The Development Review Board approved a mountainside home for a grouped parcel in Ranchitos Del Rey, finding the design meets lot coverage, disturbance limits and cumulative-height requirements with mitigation measures including a seepage-pit septic design and salvaged-plant revegetation.

The Town of Carefree's Development Review Board on July 14 approved site plans for a new residence on Montezuma Road in the Ranchitos Del Rey subdivision, a mountainside lot composed by combining multiple platted parcels. The board voted in favor after staff and the applicant described measures to limit grading and preserve natural vegetation.

Stacy, town planning staff, said the owners combined multiple lots to create a larger building site but that the property is constrained by steep slopes and washes. She said the proposal complies with the town's Rural 190 zoning development standards for lot coverage and setbacks and that the applicant's grading plan met the town engineer's cut-and-fill ratio requirement.

"The site is very constrained with mountainside criteria," Stacy said, noting the maximum lot coverage is 6 percent and that the proposed home "is pushing at 4.55 percent" of lot coverage. She also said the allowable disturbance ceiling is 18 percent; the plan excludes driveway area from that disturbance total and lists the driveway at 12.72 percent.

The applicant's architect, Lance Baker, described design choices intended to minimize visibility and disturbance by siting the house in an as-level area of the property, using retaining walls and placing utilities to reduce impact. "We've been working on this since December," Baker said. He told the board the home will be "tucked into the hillside" and that the design preserves viewpoints across the wash while minimizing grading.

Engineering and utilities: staff documents show the project relies on an on-site well and a seepage-pit septic system, which Stacy said reduces the need for septic fields and therefore minimizes disturbance. During questioning a board member asked the well's capacity in gallons per minute; the architect said he did not have that detail at the meeting.

Height and grading: Stacy said the cumulative height measurement for the proposal is 32 feet, 9 inches (measuring from the site's lowest point to the roofline) and that overall roof-line heights under the finished-floor grades fall below the town's 24-foot typical roof-line threshold. The grading and drainage plan was reported to comply with town engineering standards.

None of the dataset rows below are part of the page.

Calculated properties

Ca3Mn2Ge3O12 [I41/a], at T = 600 K; r²SCAN+U; frequency below which phonons contribute 50% of κ_L in 100 nm grains 64 1/cm; frequency below which phonons contribute 90% of κ_L in 100 nm grains 225 1/cm
MgZrCl6 [P-31c], at T = 300 K; r²SCAN+rVV10; frequency below which phonons contribute 50% of κ_L in 100 nm grains 45 1/cm; frequency below which phonons contribute 90% of κ_L in 100 nm grains 88 1/cm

Computed values

When a substitutional Ga impurity at the Au site (Ga_Au) in Ti2PdAu [Pmm2] (with 25% gallium) is calculated with DFT-PBE, the density of states N(E) averaged over approximately EF ± 0.4 eV is 1.091 states/eV per atom.
We ran DFT-PBE on the (110) facet of Ni2AuSn [Fm-3m] (6.6-Å-thick slab) and found that its density of states N(E) averaged over approximately EF ± 0.2 eV is 0.761 states/eV per atom.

The board voted to approve the project with conditions listed in the staff report. The applicant said construction documents are nearly complete and that the owners intend to apply for building permits "within a couple weeks." The owner representatives were noted as out of the country at the time of the hearing and were represented by Candace.

Additional details recorded in the public record include plans for native and salvaged-plant revegetation in disturbed areas and a small plunge pool at the rear; the pool will be set down behind a retaining wall to reduce visibility from public vantage points.

No formal objections were recorded at the public meeting. The board's approval requires compliance with the town's standard building permit and inspection process and the conditions attached to the Development Review Board decision.